In indigenous Pacific Islander culture for example, the beach— the realm between the land and the sea— is often thought of as a transitory space, a place where ecosystems start and end. The shore is thus a place of in-between-ness, a place where indigenous people first arrived and asked permission to form relationships with new lands, and where colonizers first docked their ships and claimed land through battles and bloodshed.
A place of hope. And desolation. And sounds that carry whispers of the now time.
As we seek out these ancestral sounds through story, it then becomes possible to unravel a history that our physical bodies weren't a part of. Poet Valzhyna Mort states that when we imagine the past, it is best that we imagine not what it was like, but what it felt like. To reckon with the ways we are all attempting to navigate how we acknowledge land, we must first listen with and through our bodies to address the legacy of silence, violence, and revolution that exist between these ideals— where they clash at shore, vying for voice. A place of re-membering, re-listening, and re-imagining trauma. In the article “Homi Bhabha's Third Space and African Identity,” Fetson Kalua interrogates Bhabha’s concept of the third space in terms of identity: “liminality, is a response to and a real moment of intervention in people's daily lives as they try to grapple with the cosmic eddies of change around them. Because of such change, the notion of culture is not defined holistically but as enunciation,” suggesting that this Third Space is one that allows people to transcend their cultures (Kalua 25).
This idea of the Third Space is where we might envision this collection of voices in attempt to reckon with the tensions that develop with acknowledging the self in relation to land— to exist in liminality would “[give] rise to something different, something new and unrecognizable, a new area of negotiation of meaning and representation.” In this ““in-between” space, new cultural identities are formed, reformed, and constantly in a state of becoming” — where we can begin to renegotiate and work through these stories to create a space of healing and room for understanding the question that we keep circling back to: who we are, and where we come from (“The Third Space: Cultural Identity Today”).

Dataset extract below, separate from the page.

compound  case  functional  CQ(⁶⁹Ga) [MHz]  η  spin density integrated over the atom's Voronoi cell [electrons]  s-orbital spin population in the atom's PAW sphere [electrons]  spin-up minus spin-down p occupation in the atom's PAW sphere [electrons]  Nd↑ − Nd↓ in the atom's PAW sphere [electrons]
hexagonal gallium nitride  boron substitutional on gallium complexed with a gallium monovacancy, charge -1, spin 1, about C1 symmetry, nucleus: Ga with 4 N at 1.93 to 2.00 Å, 2.0 Å from the atom with the most spin  HSE06 hybrid DFT  16.2  0.72  -0.005  -0.005  -0.011  0.008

The rationale for the creation of a video mirrors this transient space which seeks to explode traditional Western disseminations of knowledge: to tell stories that transcend language by allowing the viewer to experience connections between the stories, the self, and the land via the power of oral storytelling. This aesthetic intervention serves as a mode of resistance to the ways stories are often confined to category/canon— one in which indigeneity does not sit comfortably within. What video enables, is the ability to collage/blend voices together to tell a larger story— perhaps one that has been exiled into silence. The intent thus, is to situate these experiences in a way that suspends them on the shore— to exist as they are, with minimal intervention.

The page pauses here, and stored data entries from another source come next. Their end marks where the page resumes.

Simulation summary

[LAK on r²SCAN geometries] low-density amorphous structure of InGaZnO4 at 5.24 grams per cubic centimetre, In atom (bonded to 5 O; 3.90 Å from the defect) at an O vacancy holding two H (charge 0; as two H on metals; the missing O was bonded to 2 Ga and 2 Zn; nearest metals Ga at 1.8 Å, Zn at 2.1 Å, Ga at 2.7 Å, Zn at 2.7 Å and Zn at 3.6 Å) (remark: such values missed their lab check, which had only other elements; a learned potential made the glass; includes a lasting rearrangement of the glass): ¹¹⁵In nuclear quadrupole coupling constant (C_Q) = 157 MHz
[DFT (PBEsol)] face-centered cubic cobalt, substitutional P impurity (remark: the same calculation in RPBE missed its lab check): principal value of the isotropic elastic dipole tensor, P (positive = expansive) = -2.2 eV
[DFT (r2SCAN)] polar o-ZrO2 with 6.25% of the cations replaced by Mg and 3.12% of the O sites left vacant as compensation, zero external stress, one Zr30Mg2O62 SQS supercell, one domain, index 1 for the long axis and 3 for the polar axis, pointing along P relative to fluorite (remark: not checked against measurements): C44 = 66 GPa, C55 = 63 GPa, C66 = 88 GPa
[B2GP-PLYP-D3(BJ)//ωB97X-D3(BJ)] the gas-phase ion-pair formation e⁻ + GaMe2(OAc) → GaMe2⁺ + OAc⁻ + e⁻ (remark: not checked against measurements): minimum energy thermochemically required for the reaction at 0 K = 7.74 eV
[r²SCAN+rVV10] hydroxylated monoclinic ZrO2(001), with 7.5 bridging OH per nm², etch step *Zr + *OH + HBr(g) → *Zr-Br + H2O(g) (HBr turning OH into H2O), cell area 1.07 nm²: ΔZPE_ads (before reaction) = 0.05 eV, ZPE correction to the reaction energy (separated reactants → separated products) = 0.04 eV
[ωB97M-V//ωB97X-D3(BJ)] the gas-phase dissociative electron attachment e⁻ + HfCl(NMe2) → Hf(NMe2) + Cl⁻ (remark: not checked against measurements; the spin-orbit correction may lower a closed shell slightly too much): minimum energy thermochemically required for the reaction at 0 K = 1.65 eV
[LAK on r²SCAN geometries] amorphous 5:1:6 indium-gallium-zinc oxide, Zn atom (bonded to 4 O at 1.93 to 2.02 Å), defect-free, melt-quenched sample 1 (remark: such values missed their lab check; a learned potential made the glass; the sign means little, as η is near 1): ⁶⁷Zn quadrupolar coupling constant C_Q = -14.6 MHz
[DFT (r2SCAN)] β-gallium oxide [C2/m], Li–Li defect pair (Li_Ga–Li_Ga), most favourable atomic arrangement for each defect charge (remark: the pair may not be bound; its two charges lie on unlike sites or axes; not checked against measurements): transition level (-1/-3) above E_v = 1.30 eV, pressure derivative of the (-1/-3) level position above the valence-band maximum = -3 meV/GPa, rate of change with pressure of E_C − E_T for the (-1/-3) level = 48 meV/GPa
[PBEsol + Landauer transport] Zn at the Σ3 (112)[1-10] symmetric tilt grain boundary (coherent twin) in bcc Mo, substituting for Mo, 8.22 solute atoms per nm² (remark: the same calculation in r2SCAN missed its lab check on pure metals' clean boundaries; may not be converged): solute-induced increase in specific grain boundary resistance = 0.368 fΩ m², ASR (area-specific resistance) = 1.02 fΩ m², R̄ = 55.8 %, ballistic Landauer conductance per unit area = 0.5485 ×10¹⁵ S/m²
[r²SCAN-D4//ωB97X-D3(BJ)] the gas-phase dissociative electron attachment e⁻ + WF5(NCO) → WF4(NCO)⁻ + F (remark: not checked against measurements): minimum energy thermochemically required for the reaction at 0 K = 2.96 eV
[rev-vdW-DF2] 4H-SiC(0001), with one OH on each top Si atom, ordered monolayer of the silanetriol C8H20O3Si (O-H* + R-Si(OH)3 → O-Si(OH)2R* + H2O, R = octyl), surface density 4.07 molecules per nm², 1 in each cell (remark: this kind of calculation missed its lab check; on the hexagonally stacked one of this polytype's two terraces; the silanes aren't cross-linked): film thickness from the topmost atom of the uncoated substrate to the topmost atom of the monolayer, ignoring hydrogen = 9.7 angstrom
[ωB97M-V/SMD//B3LYP-D4] first transition state in the aqueous cleavage of the Ge-Cl bond of Ge(OH)3-Cl by F⁻, 3 further explicit waters, etchant at 1 mol/L, associative path; at this point: Ge-F forms: Wiberg index of the scissile Ge–Cl bond to the leaving group = 0.76, charge of the central Ge in Knizia's intrinsic atomic orbital scheme = 1.60 e, net atomic charge of the leaving Cl from IAO population analysis = -0.42 e, Wiberg bond order of the Ge–F bond being formed = 0.14
[DFT (r2SCAN)] boron arsenide [F-43m], [110] tensile deformation with full transverse and shear relaxation: initial modulus of elasticity = 318 GPa
[HSE06 on r²SCAN+rVV10 geometries] 3-layer stack of InSe in AbbA BccB CbbC stacking, anion positions in capital letters, lowest atomic plane first (remark: not checked against measurements): change in average atomic-site electrostatic potential from layer 1 to layer 2 (numbered from the bottom up) = 12.1 mV, change in average atomic-site electrostatic potential from layer 2 to layer 3 (numbered from the bottom up) = -12.5 mV
[r²SCAN-D4/SMD//B3LYP-D4] the aqueous cleavage of the Ge-Ge bond of GeH(GeH3)F-GeH3 (a cluster model of germanium) by HF, 3 further explicit waters, etchant at 1 mol/L, an alternative to the lowest path found, direct path with no adduct (remark: this method missed its lab check; ωB97M-V's barriers for Ge and SiGe are far above those from measured etch rates): ΔG‡(25 °C, largest rise from reactants or any earlier minimum) = 141.2 kJ mol⁻¹
[rev-vdW-DF2] Pt(PF3)4/Cu(111), clean surface, molecular adsorption, coverage 1.14 nm⁻² (remark: the same calculation in r2SCAN+rVV10 missed its lab check; at best metastable, as a reacted form is lower in r2SCAN+rVV10): adsorption energy E_ads (negative = exothermic) = -0.39 eV
[B2GP-PLYP-D3(BJ)//ωB97X-D3(BJ)] electron-induced heterolytic cleavage SiHFBr2 → SiHBr2⁺ + F⁻ in the gas phase (remark: not checked against measurements): minimum energy thermochemically required for the reaction at 0 K = 10.67 eV
[RPBE on r²SCAN geometries] molybdenum disilicide [I4/mmm], Ni dissolved, chemical potentials bounded by the elemental phases or spontaneous vacancy formation, competing compounds not considered (remark: not checked against measurements; may not be converged with the cell's size; this route is in doubt): activation energy for interstitial diffusion at equilibrium under Mo-rich conditions, referenced to the most stable site = 4.38 eV, activation energy for interstitial diffusion at equilibrium under Si-rich conditions, referenced to the most stable site = 4.46 eV
[ωB97M-V//PBE0-D3(BJ)] gas-phase reaction AgCl(NMe3) → AgCl + NMe3 (remark: not checked against measurements): enthalpy of bond dissociation at 298 K = 123.1 kJ mol⁻¹, Gibbs free energy of reaction at 298 K and 1 bar = 78 kJ mol⁻¹, Gibbs free energy of reaction at 500 K and 1 bar = 46 kJ mol⁻¹, Gibbs free energy of reaction at 700 K and 1 bar = 14 kJ mol⁻¹
[DFT (r2SCAN)] platinum [Fm-3m], Cl interstitial, P_HCl = P_H2 = 1 bar, solid solution only, compounds not considered (remark: not checked against measurements; run without spin, though r2SCAN would give the crystal moments; the small cell strains the interstitial, raising its energy): log10 of the chlorine solubility (atoms per host atom) at 100 °C = -89.7, log10 of the chlorine solubility (atoms per host atom) at 400 °C = -52.1, log10 of the chlorine solubility (atoms per host atom) at 800 °C = -34.5
[harmonic transition-state theory on optB88-vdW//rev-vdW-DF2] elementary step SiF2CH3* + * → CH3* + SiF2* on Si-terminated TaSi2(10-12) (remark: the same calculation in rev-vdW-DF2 missed its lab check on barriers): log10 of the forward rate constant in s⁻¹ at 200 °C = 4.1, log10 of the forward rate constant in s⁻¹ at 300 °C = 5.5, log10 of the forward rate constant in s⁻¹ at 400 °C = 6.5, log10 of the backward rate constant in site⁻¹ s⁻¹ at 300 °C and unit coverages = 7.7
[r²SCAN+rVV10] M-phase (P21/c) Hf0.5Zr0.5O2 (010) film with 6 layers of metal ions and vacuum on both sides, alternate-plane Hf/Zr ordering, N-for-O substitution at 1 × (2 for 3) per 27 Å² of each face (remark: not checked against measurements; the k-mesh can miss a band edge): E_vac − E_CBM(bulk) at the surface with the higher vacuum level = 3.93 eV, E_vac − E_CBM(bulk) at the face with the lower vacuum level = 1.85 eV
[CCSD(T)//ωB97X-D3(BJ)] electron-attachment-induced CH3 loss from gas-phase C2H5I giving CH2I⁻, parent molecule: iodoethane (remark: not checked against measurements): minimum energy thermochemically required for the reaction at 0 K = 2.65 eV
[r²SCAN+rVV10] amorphous Ta2O5 surface with an OH density of 4.7 nm⁻², reaction C4H12NOSi* + H2 → C4H13NOSi + H* at a full inhibitor layer of bis(dimethylamino)dimethylsilane (bound by SiMe2(NMe2)2 + H* → SiC4H12N* + C2H7N; 3.1 per nm²), surface cell area 1.27 nm² (remark: one patch of a glass that a learned potential made; the slab has a lower form): d(H–Ta) of the new bond in the product = 1.95 angstrom
[transition-state theory on rev-vdW-DF2//r²SCAN+rVV10] silanol-terminated alpha-quartz SiO2 (0001) surface, 9.7 OH nm⁻², all geminal, etch step (*O)2SiF2 + HF(g) → (*O)SiF3 + *OH (HF breaking the Si-O back bond), 1.44 nm² supercell (remark: r2SCAN+rVV10 missed its lab check on barriers; a higher saddle may lie on the way): common logarithm of the reaction frequency per free site in s⁻¹ at 25 °C, gas supplied at 1 Torr = -11.7, common logarithm of the reaction frequency per free site in s⁻¹ at 250 °C, gas supplied at 1 Torr = -5.7, common logarithm of the reaction frequency per free site in s⁻¹ at 600 °C, gas supplied at 1 Torr = -2.5, lg(k/s⁻¹) at 25 °C, reactant already adsorbed = -11.4, lg(k/s⁻¹) at 250 °C, reactant already adsorbed = -1.3, lg(k/s⁻¹) at 600 °C, reactant already adsorbed = 4.0
[rev-vdW-DF2] one Cs atom on suspended single-layer 1H-TaS2 with two vertically aligned S vacancies, one per face, where the atom settles on the sheet (remark: the same calculation in r2SCAN+rVV10 missed its lab check): normal distance to the central plane of the 2D layer = 3.65 angstrom
[r²SCAN+rVV10] a-Al3O3N, reaction Al-N + H2O → Al-OH + H-N of one molecule with one Al-N bond, at one 1.82 Å bond picked as typical, with the attacked Al bonded to 2 O and 2 N, and the leaving N to 4 Al at angles of 106°, 115° and 127° to the bond, with the molecule beside it, before it reacts (remark: a learned potential made the glass; other bonds change too): net Bader charge of the aluminum atom under attack = 2.43 e, atoms-in-molecules (AIM) net charge of the leaving nitrogen = -2.39 e, atoms-in-molecules (AIM) net charge of the molecule's oxygen = -1.46 e, net Bader charge on the transferring H = 0.66 e
[r²SCAN ΔSCF] amorphous InZnO_x (In/Zn = 2/1), metal with a share of the trapped electrons at interstitial H (charge -1; with two electrons trapped on metals) (remark: not checked against measurements; a learned potential made the glass; without the cell's charged background, about 0.2 eV higher per unit of positive charge; most sites may ionize in a larger cell; some sites aren't minima in HSE06; most sites include a lasting rearrangement of the glass; most sites are probably less stable than at charge +1): site-averaged In 3d CLS (13 In sites, site BE minus mean In BE in the defect-free film) = -0.36 eV, lowest In 3d binding energy shift among 13 In sites with respect to the In average in the defect-free film = -0.71 eV, In 3d chemical shift with respect to the average In 3d binding energy in the defect-free film, highest of 13 sites where that atom is indium = -0.01 eV, mean In 3d core-level binding-energy shift over the 3 sites bonded to 3 O (relative to the In mean in the defect-free film) = -0.09 eV, mean In 3d core-level binding-energy shift over the 6 sites bonded to 4 O (relative to the In mean in the defect-free film) = -0.43 eV, mean In 3d core-level binding-energy shift over the 4 sites bonded to 5 O (relative to the In mean in the defect-free film) = -0.46 eV
[PBEsol on HSE06 geometries] diamond cubic silicon, Cd interstitial, charge +1, spin 1/2, about Td symmetry, nucleus: Si with 4 Si at 2.34 to 2.35 Å, 4.88 Å from the atom with the most spin, mean of 4 alike (remark: this charge is never the stable one; probably depends on the cell's size; the isotropic part lacks core polarization): A_iso(²⁹Si) = -59.3 MHz, ²⁹Si anisotropic hyperfine parameter b (with A∥ = a + 2b) = -3.64 MHz
[ωB97M-V/SMD//B3LYP-D4] attack of HF2⁻, accompanied by NH4⁺, that cleaves the Hf–O bond of Hf(OH)3-OHf(OH)3 (a molecular model of HfO2) in water, 3 additional explicit water molecules, 1 M preassociated etchant, incoming ligand binds to the metal first (remark: this method missed its lab check; the metal has fewer neighbors than in many solids, so may react far more easily than its film; the metal may hold too few waters; ωB97M-V's barriers on metals are below measured ones; forms with a further bridge, which can be much lower, were left out): gas-phase electronic contribution to the activation free energy at 25 °C = 43.9 kJ mol⁻¹, continuum solvation contribution to the Gibbs energy of activation at 25 °C = 46.4 kJ mol⁻¹, ZPE part of the Gibbs barrier (25 °C) = -5.1 kJ mol⁻¹, ΔH‡_thermal (25 °C, excl. ZPE) = -2.2 kJ mol⁻¹, −TΔS‡ at 25 °C = 4.1 kJ mol⁻¹
[harmonic transition-state theory on r²SCAN+rVV10//rev-vdW-DF2] elementary step BHOH* + * → BOH* + H* on Ru(0001) (remark: the same calculation in rev-vdW-DF2 missed its lab check on barriers): log10 of the backward rate constant in site⁻¹ s⁻¹ at 300 °C and unit coverages = 10.9
[scalar-relativistic r²SCAN] isolated neutral Be–Sr atom pair, lowest unrestricted SCF solution located: expectation value of S² at a separation of 2.4 Å = 2.07, expectation value of S² at a separation of 2.6 Å = 2.07, expectation value of S² at a separation of 2.8 Å = 0.59, expectation value of S² at a separation of 3 Å = 0.51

The goal for the visuality of this mini archive then, is to implore the listener to take in and digest the thoughts and feelings that are connected to ancestral lands, and process them in nourishing ways. It also acknowledges how an active listening of stories works to re-collect, re-member, and project a future of healing for all peoples.
As we (the creators) have discussed during the creation of this project, recuperation between Indigenous and Western peoples has to start with the self— to acknowledge lineage, place, names, etc. is lifelong work that takes time to seek out and implement. It is our hope that through this multimedia project, these stories and voices will echo and reverberate throughout various spaces of our lives, encouraging all of us to forge connections with the land(s) they exist on in a way that always circles back to the aboriginal self.
By listening and taking on these stories, they then become a part of us: we thus can begin to hear, metabolize ,and listen to the intertwining legacies of native and colonial paradigms that have washed up, and continue to clash on the shores of history.